When I use Simplify[] or FullSimplify[], specifying domain reals, I get terms with $0^n$ as the coefficient. Isn't that always zero, and thus be simplified out? A example of input/output is below, with the expressions truncated/replaced since they are extremely long.
Input:
Assuming[Reals && c > 5 , FullSimplify[expression]]
Output:
$$
\int_0^1 i x... +0^{-1+c} \text{Hypergeometric2F1Regularized}\left[\frac{-1+c}{c},1-c i,2-\frac{1}{c},0^c\right]\ F'[x] \, dx
$$
Note, I added the assumption that $c >5$ as overkill to avoid any possible issue with raising 0 to a negative number (or zero), but it didn't help. (Also, note, the $i$ above is a variable, not the imaginary number). Does anyone know why this happens?

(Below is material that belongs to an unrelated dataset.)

Calculated properties

Compound & Space group & Functional & Mean atomic volume [Å3/atom] \\
\hline
Pd4AgNa7Te7Se & Cm & r2SCAN+rVV10 & 25.5 \\
ZnRhYSi & I41/amd & DFT (r2SCAN) & 17.8 \\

Usually, especially in the case of binomial identities, $$ 0^n=\left\{\begin{array}{c}1\text{ if }n=0\\0\text{ if }n>0\end{array}\right. $$ is used.
In your particular example, the exponent of $0$ is assumed to be greater than $0$, so I don't see the need for $0^{-1+c}$ or $0^c$. The answer is still correct, but unnecessarily complicated. If your assumption was $c\ge 1$, then $0^{-1+c}$ would be needed, but not $0^c$.